Unidentified Speaker 2, presenting during the operational report, said staff had met with the McAlp/McHelp app developer to renew the contract, seek onboarding with school professionals and obtain analytics at no extra cost to the county. "We came up with a plan of how to push it out more," the presenter said, noting plans for another meeting in January and a school-professionals meeting in February.
A public commenter (Unidentified Speaker 3) described helping a young child access services and said the app and service directory sometimes list providers inaccurately or show insurance as covered when it was not. "There are multiple inaccuracies in terms of what was covered on the McHelp app," the commenter said, and urged making the directory more user-friendly so families do not need to call seven or eight agencies to find a fit.

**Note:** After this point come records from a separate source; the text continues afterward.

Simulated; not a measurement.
{"formula": "AgReCl6", "space_group": "C2/m", "property": "effective masses", "method": {"name": "r²SCAN+rVV10 without spin–orbit coupling or phonons, as the bare bands' conductivity masses, averaged over each edge's carriers at 300 K", "program": "The DFT code and BoltzTraP2 26.3.1"}, "notes": ["A carrier's mass is the harmonic mean over directions.", "The distance to the next band is the least at one k-point, among the states within 0.1 eV of the edge.", "The masses are averaged over magnetic domains.", "Spin–orbit coupling on its heavy atoms can change the masses markedly.", "The moments are held in their order, which a real crystal may have lost at 300 K. Another order, even of nearly the same energy, can halve or double a heavy mass.", "The remaining notes are on the crystal's structure and ground state.", "Without a U, the gap in r²SCAN+rVV10 of a compound with moments on an open d shell can be several times too narrow.", "The magnetic orders were compared without spin–orbit coupling, which is strong on Re, and can change which is lowest.", "r²SCAN+rVV10 can choose the wrong magnetic order, or give one to a crystal that really has none."], "caution": "Some of these results are doubtful; see the notes after them.", "values": {"electron_mass_mₑ": 11, "electron_masses_by_direction_mₑ": {"along b": 7.1, "at 17° from c": 11, "at 17° from the normal to the bc plane": 20}, "electron_mass_within_layers_mₑ": 14, "electron_density_of_states_mass_mₑ": 9.3, "effective_density_of_conduction_states_at_300_K_per_cm3": 7.1e+20, "distance_to_the_next_conduction_band_of_its_spin_eV": 0.68, "hole_mass_mₑ": 2.3, "hole_masses_by_direction_mₑ": {"along [101]": 0.95, "along b": 5.4, "at 3° from [10−1]": 13}, "hole_mass_within_layers_mₑ": 1.8, "hole_density_of_states_mass_mₑ": 4.8, "effective_density_of_valence_states_at_300_K_per_cm3": 2.6e+20, "distance_to_the_next_valence_band_of_its_spin_eV": 0.01}, "structure": {"cell": {"a": 6.464, "b": 10.262, "c": 6.142, "beta": 107.66}, "sites": [["Ag", "2a", 0, 0, 0], ["Re", "2d", 0, 0.5, 0.5], ["Cl", "4i", 0.2587, 0, 0.7073], ["Cl", "8j", 0.2025, 0.3382, 0.7381]], "relaxed_in": "r²SCAN+rVV10", "starting_structure": "a calculated one from the Alexandria database"}, "ground_state": {"method": "r²SCAN+rVV10", "program": "dft", "energy_above_hull_meV_per_atom": 27, "magnetic_order": "antiferromagnetic"}, "notes_on_the_results": {"notes": ["The gap of these bands, 0.12 eV, is well under HSE06's, 0.95, so their edges may be other states than the real ones, or have other shapes.", "The magnetic cell is twice as large as the crystal's primitive cell. That folds the bands, so the next band can be the same one, brought from another wavevector.", "The remaining notes are on the crystal's structure and ground state.", "In its magnetic order, a distortion strains the crystal by up to 1.0% and shifts atoms by up to 0.06 Å, which is averaged out in the structure that is given."], "on_the_method": {"known_error": "We have no test on magnets or on bands as narrow as its electrons', whose masses depend strongly on the functional, and whose real carriers often hop as small polarons."}}, "run_times": {"this_property": ["r²SCAN+rVV10 single point with band energies, 6 runs (16 atoms, 256 k-points, spin-polarised): from 86 s (bands at 291 k-points) to 2.5 min (bands at 320 k-points) on 16 vCPUs (Intel Xeon), summing to 11 min.", "BoltzTraP2, band interpolation and Boltzmann transport (16 atoms, 10 bands, 589 irreducible k-points): 7 s on 4 vCPUs (AMD EPYC).", "Together these used 3.1 vCPU-hours."]}}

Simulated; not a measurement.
{"property": "core-level binding energies and their shifts (XPS)", "surface": "fluorinated MgO(111), with 13.1 bridging F per nm²", "species": "The face's own top atoms, with nothing added.", "structure_from": "r²SCAN+rVV10 in our DFT code relaxed it.", "series": ["Core levels of fluorinated crystalline oxides, changing the oxide"], "slab": "The slab was cut from the bulk crystal, with 3 layers of Mg, of which the lowest is held. Its outer plane is of F. Its back has the same ending, which is held too. Here its cell has 24 F, 36 Mg and 24 O in all, on 0.91 nm².", "definition": "A binding energy is the energy that takes one electron out of that atom's core shell, with the other electrons relaxed and the nuclei held, as in the main line of an X-ray photoelectron spectrum (XPS). It counts from the clean face's vacuum level, with the substrate's own lines held where they are on the clean face, as spectra are aligned in practice. A measured spectrum counts from the sample's Fermi level, and so lies several eV lower, so it's the distances between the lines here, the substrate's included, that compare with one. A shift is this line less the other, so that a positive one is a higher binding energy. Its initial-state part is the change in the depth of the shell's Kohn–Sham level without a hole, and its final-state part is the rest, which is negative where the hole is better screened. Satellites, multiplets and vibrations are left out.", "method": "Plane-wave PAW DFT in VASP 6.6.1, in r²SCAN, HSE06 and PBEsol, all on that one structure, with a cutoff of 450 eV, real-space projectors, Gaussian smearing of 0.05 eV, the Γ point, and the Coulomb kernel cut off across the vacuum. The PAW files are F, Mg_GW and O. Each energy is the difference of two self-consistent total energies, with and without the hole (ΔSCF). The hole is spherical and has no spin, and the rest of the core is frozen. The runs have no spin. The electron leaves the slab. Our own classical correction turns the thin slab, with a hole in every cell, into a thick solid with one hole. It treats the hole as a charge in a layered dielectric (after Komsa and Pasquarello, Phys. Rev. Lett. 110, 095505, 2013), whose permittivity is the slab's own answer to a field in r²SCAN. With a hole the bands' fillings are held, with few or no empty bands, so VASP's warnings of too few bands and of their order are expected. The energy is minimised until a step gains under 3 meV, or for at most 16 steps (twice, if those still gain over 30), in PBEsol from the ground state's orbitals, and then in each other functional from the last one's. That aims at the state which grows out of the ground state, though where the hole pulls an empty level down, electrons can drift into it. Charges are Bader's, from critic2, and count the hole's own. They're only a rough guide to a shift, since a hole makes its atom's basin swell, and the border between two atoms of one element moves easily. A bond here is a distance within about 0.4 Å of the sum of two covalent radii.", "scale": "The calculation gives only differences, so each functional is made to match one measured line of each element, which no shift depends on: F 1s at 694.31 eV in HF gas (as given by Beach, 1985); Mg 2p3/2 at 49.5 eV from the Fermi level in magnesium (as given by the X-Ray Data Booklet), with HSE06 made to match r²SCAN on MgCp2 gas instead; O 1s at 539.9 eV in H2O gas (as given by Ozaki et al., 2016).", "known_errors": "Our lab check was on OH, water and small molecules on oxides, half of them on TiO₂, and OH on GaN. r²SCAN missed 14 measured shifts between two lines of one element in one sample by 0.30 eV on average, or 11% of their mean size (HSE06 by 0.31 eV and PBEsol by 0.29 eV), and by 1.1 at most, and had the right sign in 14 of the 14 of 0.2 eV or more. It missed 5 distances between lines of unlike elements by 0.28 eV on average, or 0.14% (HSE06 by 0.23 eV and PBEsol by 0.45 eV), and by 0.5 at most. That met our own marks. It had no case like this one, with such a species on this sort of substrate, so these values' errors may be larger. The scale of Mg is set in a metallic crystal, and carries over to other materials less well. On such scales r²SCAN's binding energies of gases were off from measurements by -0.1 to +0.1 eV for Sn, -1.2 to -0.3 eV for Ti, -1.1 to -0.3 eV for Cr, +0.3 to +0.4 eV for Fe and +0.2 to +0.9 eV for Co (at most 0.3%), and no other element was tested. A distance between such a line and another element's has that error too, and shifts between like compounds should be surer. In the tests by which we chose the PAW files, r²SCAN's shifts between molecules differed on average from those of all-electron PySCF, whose whole core relaxes, by 0.07 eV for F (6%; 8 molecules; 0.05 eV in the final-state part alone), 0.29 eV for Mg (12%; 4 molecules; 0.08 eV in the final-state part alone) and 0.09 eV for O (6%; 8 molecules; 0.04 eV in the final-state part alone). In tests on a few insulators and semiconductors, a line moved by 0.03 eV on average and 0.16 at most with the holes twice as far apart, at the same coverage (21 holes, in PBEsol); by 0.03 eV on average and 0.10 at most with a thicker slab (9 holes, in PBEsol); by 0.01 eV on average and 0.08 at most with a finer k-mesh (15 holes, in PBEsol); by 0.03 eV on average and 0.13 at most with a cutoff of 600 eV and exact projectors (9 holes, in r²SCAN). Between our thin slabs of one compound, the distance of the substrate's own lines from each other varies by up to about 0.4 eV (0.7 in SrTiO₃). A line also depends on its structure: bonds 0.02 Å shorter moved one molecule's Hf 4f by 0.22 eV.", "substrate": {"about": "Its own lines are of a hole on one atom near the clean slab's middle, which is only 3 Å under its outermost atoms, moved by their initial-state shifts to the mean of that element's atoms there.", "binding_energy_eV": {"Mg 2p3/2": {"r²SCAN": 55.93, "HSE06": 56.08, "PBEsol": 55.66}, "O 1s": {"r²SCAN": 536.69, "HSE06": 536.66, "PBEsol": 536.72}}, "electronic_permittivity_in_the_slab's_middle_in_r²SCAN": 2.8}, "lines": [{"line": "F 1s", "atom": "F1", "which_is": "F bonded to 3 Mg", "atoms_like_it_with_itself": 12, "bond_lengths_ang": {"Mg": [1.96, 1.96, 1.96]}, "height_over_the_clean_face's_outermost_heavy_atom_ang": 0.0, "binding_energy_eV": {"r²SCAN": 692.2, "HSE06": 692.09, "PBEsol": 692.08}, "in_r²SCAN": {"bader_charge_without_and_with_the_hole_e": [-0.86, -0.01], "correction_for_the_hole's_images_already_included_eV": 2.82}}, {"line": "Mg 2p3/2", "atom": "Mg2", "which_is": "Mg bonded to 3 F and 3 O", "atoms_like_it_with_itself": 12, "bond_lengths_ang": {"F": [1.96, 1.96, 1.96], "O": [2.1, 2.1, 2.1]}, "height_over_the_clean_face's_outermost_heavy_atom_ang": -1.0, "binding_energy_eV": {"r²SCAN": 56.68, "HSE06": 56.84, "PBEsol": 56.4}, "shifts": [{"from": "the substrate's own line", "eV": {"r²SCAN": 0.75, "HSE06": 0.76, "PBEsol": 0.74}, "initial-state_part_in_r²SCAN_eV": 0.31, "final-state_part_in_r²SCAN_eV": 0.44}], "in_r²SCAN": {"bader_charge_without_and_with_the_hole_e": [1.69, 2.35], "correction_for_the_hole's_images_already_included_eV": 2.69}}, {"line": "O 1s", "atom": "O3", "which_is": "O bonded to 6 Mg", "atoms_like_it_with_itself": 12, "bond_lengths_ang": {"Mg": [2.1, 2.1, 2.1, 2.1, 2.1, 2.1]}, "height_over_the_clean_face's_outermost_heavy_atom_ang": -2.2, "binding_energy_eV": {"r²SCAN": 536.69, "HSE06": 536.66, "PBEsol": 536.72}, "why_no_shift": "In this thin slab it's one of the atoms that set the substrate's own line.", "in_r²SCAN": {"bader_charge_without_and_with_the_hole_e": [-1.66, -0.93], "correction_for_the_hole's_images_already_included_eV": 2.57}}], "agreement_of_the_functionals": {"shifts_whose_sign_they_agree_on": 1, "shifts_whose_sign_they_disagree_on": 0, "their_mean_span": "0.02 eV, or 3% of the shifts' mean size"}, "structure": {"about": "In Å, with z along the outward normal. The atoms with lines are numbered, and the slab's nearest atoms follow.", "cell_ang": [[10.276, 0.0, 0.0], [-5.138, 8.899, 0.0], [0.0, 0.0, 17.0]], "atoms": ["F1 0.00 0.00 0.00", "Mg2 3.42 0.00 -0.96", "O3 -0.86 1.48 -2.18", "Mg 0.86 1.48 -0.96", "Mg 0.86 -1.48 -0.96", "Mg -1.71 0.00 -0.96", "F 2.57 1.48 0.00", "F 2.57 -1.48 0.00", "F 5.14 0.00 0.00", "Mg -2.57 1.48 -3.39", "Mg 0.00 2.97 -3.39", "Mg 0.00 0.00 -3.39", "O 4.28 -1.48 -2.18", "O 1.71 0.00 -2.18", "O 4.28 1.48 -2.18", "Mg -1.71 2.97 -0.96", "O -0.86 -1.48 -2.18", "F 0.00 2.97 0.00", "F -2.57 1.48 0.00", "O 0.86 1.48 -4.60", "O -1.71 2.97 -4.60", "O -1.71 0.00 -4.60", "Mg 2.57 -1.48 -3.39", "Mg 5.14 0.00 -3.39", "Mg 2.57 1.48 -3.39", "O -3.42 0.00 -2.18", "O -0.86 4.45 -2.18"]}, "run_times": ["the ground state of a slab in VASP, in PBEsol and then r²SCAN and then HSE06, with its answer to a field (84 atoms): 343 s on 16 vCPUs (Intel Xeon).", "a core hole of a slab in VASP, in PBEsol and then r²SCAN and then HSE06, 5 runs (84 atoms): 187 to 271 s each on 16 vCPUs (AMD EPYC, Intel Xeon)."]}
In4 1.003 1.81 0.8 1.20"], "mean_eV": 0.91, "standard_deviation_eV": 0.34, "mean_by_metals_eV": {"In3": "0.61 at 4 sites", "InZn2": "0.63 at 6 sites", "Zn4": "0.69 at 3 sites", "In2Zn": "0.77 at 5 sites", "InZn3": "0.87 at 11 sites", "In4": "0.93 at 10 sites", "In2Zn2": "0.98 at 27 sites", "In3Zn": "1.06 at 20 sites"}}, "cell's_gap_eV": {"r²SCAN": 0.99, "HSE06": 2.07, "DD-PBE0": 2.74, "HISS": 2.95, "HSE06, relaxed": 2.12}, "lowest_at_charge_+1": [{"site": "O 127 (InZn2)", "its_metals_in_the_perfect_film_(and_how_many_O_each_has)": "Zn at 1.84 Å (4 O), Zn at 1.90 Å (4 O), In at 2.09 Å (5 O)", "hydrogen_is": "a hydroxyl", "hydrogen": [{"nearest_O_Å": 1.002, "next_O_Å": 1.71, "between_those_O_Å": 2.71, "nearest_O's_metals": "Zn at 1.90 Å (4 O), Zn at 2.03 Å (4 O), In at 2.35 Å (5 O)", "Bader_charge_e": 0.63}], "H's_wavenumbers_cm⁻¹": [2985, 1118, 1098], "film's_change": {"furthest_move": "In by 0.55 Å", "move_over_0.5_Å": "1 In and 1 Zn", "bonds_broken": "1 In–O and 1 Zn–O", "bonds_made": "1 In–O"}, "atoms_within_3.5_Å_xyz": "H 0.00 0.00 0.00; O 0.78 0.44 -0.44; O -1.27 -0.74 0.88; Zn 0.35 1.90 -1.58; Zn 1.60 -0.99 -1.64; O 0.65 -2.48 -0.71; O 1.70 -0.85 1.93; In 2.06 1.12 1.41; In -0.20 -1.05 2.75; In -1.38 -2.68 0.03; In -3.06 0.47 0.70; O 0.94 2.81 1.69; In 2.10 -2.56 0.88", "formation_energy_eV": {"r²SCAN": -1.61, "HSE06": -1.51, "DD-PBE0": -1.22, "HISS": -1.13, "HSE06, relaxed": -1.46}}, {"site": "O 133 (In3)", "its_metals_in_the_perfect_film_(and_how_many_O_each_has)": "In at 2.08 Å (5 O), In at 2.12 Å (6 O), In at 2.12 Å (6 O)", "hydrogen_is": "a hydroxyl", "hydrogen": [{"nearest_O_Å": 1.035, "next_O_Å": 1.57, "between_those_O_Å": 2.6, "nearest_O's_metals": "In at 2.21 Å (5 O), In at 2.30 Å (6 O), In at 2.30 Å (6 O)", "Bader_charge_e": 0.63}], "H's_wavenumbers_cm⁻¹": [2425, 1245, 1202], "film's_change": {"furthest_move": "O by 0.38 Å", "bonds_broken": "1 In–O and 1 Zn–O"}, "atoms_within_3.5_Å_xyz": "H 0.00 0.00 0.00; O -0.75 -0.46 0.55; O 1.22 0.67 -0.72; In -0.90 -2.48 -0.32; In 0.40 -0.88 2.49; O 1.10 -2.26 -1.03; In -2.69 0.77 0.36; Zn 1.98 -0.67 -1.92; O 2.30 -0.65 1.63; Zn 0.79 2.06 -1.89; In 2.47 1.34 0.95; O 0.14 1.08 3.30", "formation_energy_eV": {"r²SCAN": -1.45, "HSE06": -1.32, "DD-PBE0": -1.02, "HISS": -0.92, "HSE06, relaxed": -1.28}}], "lowest_H⁻_at_charge_−1,_from_170_starts": [{"hydrogen_is": "H on metal", "hydrogen": [{"nearest_O_Å": 2.779, "its_metals": "Zn at 1.73 Å (3 O), In at 1.92 Å (5 O)", "Bader_charge_e": -0.45}], "H's_wavenumbers_cm⁻¹": [1422, 869, 532], "film's_change": {"furthest_move": "Zn by 1.02 Å", "move_over_0.5_Å": "1 Zn, 3 O and 2 In", "bonds_broken": "2 In–O and 2 Zn–O", "bonds_made": "2 In–O and 1 Zn–O"}, "atoms_within_3.5_Å_xyz": "H 0.00 0.00 0.00; Zn 1.18 0.84 -0.95; In -1.92 0.02 0.08; O 2.72 -0.27 -0.48; O -1.87 1.90 -0.86; O -1.87 -1.91 -1.05; Zn 2.47 0.01 1.47; O 1.18 2.67 -0.35; O -2.17 -1.38 1.73; O 0.77 0.96 -2.87; O 1.44 -1.55 2.31; Zn -0.30 -3.08 -1.20; Zn 1.16 2.78 1.64; O 1.85 1.39 2.62", "formation_energy_eV": {"r²SCAN": 0.82, "HSE06": 0.71, "DD-PBE0": 0.41, "HISS": 0.36, "HSE06, relaxed": 0.63}}, {"hydrogen_is": "H on metal", "hydrogen": [{"nearest_O_Å": 2.86, "its_metals": "In at 1.79 Å (5 O)", "Bader_charge_e": -0.42}], "H's_wavenumbers_cm⁻¹": [1530, 577, 474], "film's_change": {"furthest_move": "O by 0.34 Å", "bonds_made": "1 In–O"}, "atoms_within_3.5_Å_xyz": "H 0.00 0.00 0.00; In -1.75 0.10 -0.38; Zn 2.45 -0.03 0.89; O 1.53 -1.58 1.82; O -2.24 -1.39 1.23; O 2.76 -0.27 -1.00; O -1.76 1.96 -1.39; O -1.75 -1.86 -1.59; In -0.54 -1.73 2.50; Zn 1.20 2.69 0.97; Zn 2.10 1.23 -2.01; O 1.34 2.69 -1.00; O 2.02 1.42 2.03; O -2.65 1.43 1.30; Zn -0.19 -3.01 -1.78", "formation_energy_eV": {"r²SCAN": 0.98, "HSE06": 0.91, "DD-PBE0": 0.61, "HISS": 0.57, "HSE06, relaxed": 0.84}}], "level_(+1/−1)_with_H⁻_alone_at_−1,_from_the_conduction_edge_eV": {"r²SCAN": 1.22, "HSE06": 1.11, "DD-PBE0": 0.81, "HISS": 0.75, "HSE06, relaxed": 1.05}, "methods_agree_on_its_sign": true, "lowest_hydroxyls_beside_two_trapped_electrons_at_charge_−1,_from_405_starts": [{"hydrogen_is": "a hydroxyl", "hydrogen": [{"nearest_O_Å": 0.974, "next_O_Å": 2.02, "between_those_O_Å": 2.97, "nearest_O's_metals": "Zn at 2.04 Å (4 O), Zn at 2.11 Å (5 O), Zn at 2.14 Å (4 O)", "Bader_charge_e": 0.59}], "trapped_electrons": {"of_the_highest_filled_level": "In with 3 O has 22% (and gains 0.69 e), Zn with 4 O has 13% (and gains 0.23 e)", "closest_of_those_metals": "In–Zn at 2.63 Å, against 3.12 in the perfect film"}, "H's_wavenumbers_cm⁻¹": [3557, 893, 690], "film's_change": {"furthest_move": "O by 1.48 Å", "move_over_0.5_Å": "1 O", "bonds_broken": "1 In–O", "bonds_made": "1 Zn–O"}, "atoms_within_3.5_Å_xyz": "H 0.00 0.00 0.00; O -0.56 0.79 -0.04; O 0.75 -1.84 0.36; Zn 2.15 -0.71 0.89; Zn -2.47 -0.09 0.35; Zn -0.41 2.16 1.46; Zn -1.30 1.63 -1.83; O 2.78 0.57 -0.66; O 2.46 0.74 2.12; O 0.09 1.18 -3.12; In 1.16 -2.75 -1.52; O 1.05 3.17 0.44; Zn 2.59 2.07 0.58; In -1.76 -0.69 2.80; O -2.99 1.43 -0.80", "formation_energy_eV": {"r²SCAN": 0.48, "HSE06": 0.39, "DD-PBE0": 0.1, "HISS": 0.28, "HSE06, relaxed": 0.32}, "notes": ["Here, in r²SCAN and HSE06, the highest filled level lies over the conduction edge or within 0.3 eV of it, so in a larger cell the band may take its electrons."]}, {"hydrogen_is": "a hydroxyl", "hydrogen": [{"nearest_O_Å": 0.978, "next_O_Å": 1.98, "between_those_O_Å": 2.92, "nearest_O's_metals": "In at 2.16 Å (6 O), In at 2.22 Å (5 O)", "Bader_charge_e": 0.59}], "trapped_electrons": {"of_the_highest_filled_level": "In with 4 O has 18% (and gains 0.65 e), Zn with 3 O has 16% (and gains 0.36 e)", "closest_of_those_metals": "In–Zn at 2.51 Å, against 2.92 in the perfect film"}, "H's_wavenumbers_cm⁻¹": [3493, 948, 792], "film's_change": {"furthest_move": "O by 2.14 Å", "move_over_0.5_Å": "8 O, 1 Zn and 2 In", "bonds_broken": "6 In–O and 4 Zn–O", "bonds_made": "5 In–O and 3 Zn–O"}, "atoms_within_3.5_Å_xyz": "H 0.00 0.00 0.00; O -0.45 -0.74 -0.45; O 1.46 1.13 0.73; Zn 2.48 0.09 -0.49; O -0.88 -0.16 2.40; In -1.20 -1.89 1.29; In -2.26 -0.27 -1.53; Zn 0.89 2.63 -0.23; O -2.99 1.21 0.16; O -2.98 -1.71 0.10; O 2.51 -0.27 -2.34; In 2.45 -1.64 1.88", "formation_energy_eV": {"r²SCAN": 0.53, "HSE06": 0.31, "DD-PBE0": 0.02, "HISS": 0.1, "HSE06, relaxed": 0.27}, "notes": ["Here, in r²SCAN, the highest filled level lies over the conduction edge or within 0.3 eV of it, so in a larger cell the band may take its electrons.", "The film doesn't go back once this form is undone, but in r²SCAN stays 1.84 eV over where it began, which could hide a gain of its own."]}, {"hydrogen_is": "a hydroxyl", "hydrogen": [{"nearest_O_Å": 0.993, "next_O_Å": 1.75, "between_those_O_Å": 2.74, "nearest_O's_metals": "Zn at 1.89 Å (4 O), In at 2.30 Å (5 O), Zn at 2.34 Å (3 O)", "Bader_charge_e": 0.61}], "trapped_electrons": {"of_the_highest_filled_level": "Zn with 3 O has 20% (and gains 0.49 e), In with 5 O has 17% (and gains 0.47 e)", "closest_of_those_metals": "Zn–In at 2.81 Å, against 4.70 in the perfect film"}, "H's_wavenumbers_cm⁻¹": [3161, 1126, 962], "film's_change": {"furthest_move": "Zn by 1.48 Å", "move_over_0.5_Å": "1 Zn and 1 In", "bonds_broken": "1 In–O and 2 Zn–O", "bonds_made": "2 In–O and 1 Zn–O"}, "atoms_within_3.5_Å_xyz": "H 0.00 0.00 0.00; O 0.79 0.37 -0.48; O -1.27 -0.81 0.89; Zn 0.43 1.80 -1.66; Zn 0.29 -1.15 -2.19; In 2.11 1.05 1.28; O 0.59 -2.53 -0.79; O 1.75 -0.89 1.90; In -0.15 -1.10 2.71; In -1.44 -2.73 -0.01; In -3.02 0.46 0.71; O 1.02 2.76 1.61; In 2.12 -2.53 0.73", "formation_energy_eV": {"r²SCAN": 0.73, "HSE06": 0.6, "DD-PBE0": 0.32, "HISS": 0.51, "HSE06, relaxed": 0.53}, "notes": ["Here, in r²SCAN and HSE06, the highest filled level lies over the conduction edge or within 0.3 eV of it, so in a larger cell the band may take its electrons."]}], "that_level_with_the_lower_of_H⁻_and_a_hydroxyl_beside_two_trapped_electrons_eV": {"r²SCAN": 1.04, "HSE06": 0.91, "DD-PBE0": 0.62, "HISS": 0.62, "HSE06, relaxed": 0.87}, "methods_agree_on_that_one's_sign": true, "note_on_it": "In r²SCAN it rests on a shallow trap, whose electrons the band may take in a larger cell.", "notes": ["The defect was undone at 46 minima of charge +1, and the film gained under 0.05 eV at each."], "run_times": ["rough r²SCAN relaxations of a search, in our DFT code, 181 runs (162 to 163 atoms): 95 to 3,304 s each on 4 vCPUs (AMD EPYC, Intel Xeon).", "r²SCAN single points at the search's sites, with the search for lower states, in our DFT code, 4 runs (163 atoms): 77 to 100 s each on one H200.", "r²SCAN relaxation and single point, in our DFT code, 10 runs (162 to 163 atoms): 11 to 18 s each on one H200.", "single points in HSE06, DD-PBE0, HISS, with the search for lower states, in our DFT code, 21 runs (162 to 163 atoms): 35 to 75 s each on one H200.", "HSE06 relaxation and single point, in our DFT code, 10 runs (162 to 163 atoms): 20 to 36 s each on one H200.", "rough r²SCAN relaxations of a search, in our DFT code (162 atoms): 44 s on 8 vCPUs (AMD EPYC).", "single points in r²SCAN, HSE06, DD-PBE0, HISS, with the search for lower states, in our DFT code (162 atoms): 119 s on one H200.", "single points in HSE06, with the search for lower states, in our DFT code (162 atoms): 34 s on one H200.", "the whole cell's rough r²SCAN force constants, by finite differences, in our DFT code, 18 runs (163 atoms): 112 to 155 s each on one H200.", "r²SCAN saddle search and single point, in our DFT code, 11 runs (163 atoms): 13 to 21 s each on one H200.", "HSE06 saddle search and single point, in our DFT code, 11 runs (163 atoms): 26 to 59 s each on one H200.", "the molecule H₂ in each method, in our DFT code (2 atoms): 56 s on one H200.", "r²SCAN force constants by finite differences, in our DFT code, 9 runs (163 atoms): 10 to 23 s each on one H200.", "r²SCAN relaxation and single point, in our DFT code, 4 runs (162 to 163 atoms): 241 to 567 s each on 8 vCPUs (Intel Xeon).", "single points in HSE06, DD-PBE0, HISS, with the search for lower states, in our DFT code, 3 runs (163 atoms): 40 to 42 s each on one H100.", "HSE06 relaxation and single point, in our DFT code, 3 runs (163 atoms): 23 to 24 s each on one H100.", "r²SCAN force constants by finite differences, in our DFT code, 3 runs (163 atoms): 308 to 648 s each on 8 vCPUs (AMD EPYC, Intel Xeon)."]}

Board members and staff agreed analytics would be critical to identify gaps and measure outcomes. Unidentified Speaker 6 said analytics "are absolutely essential" to show where service gaps exist and how to engage parts of the community not being reached. Staff asked the commenter to remain involved to help pinpoint specific inaccuracies so they can be corrected in the service directory.
The discussion left the board with two near-term items: continued work with the app developer to improve onboarding and analytics, and follow-up with community users to surface specific inaccuracies for correction. No formal vote or policy change on the app was taken at the meeting; staff reported planned follow-up meetings.
The board will revisit progress on the service directory and any analytic reports at a future meeting.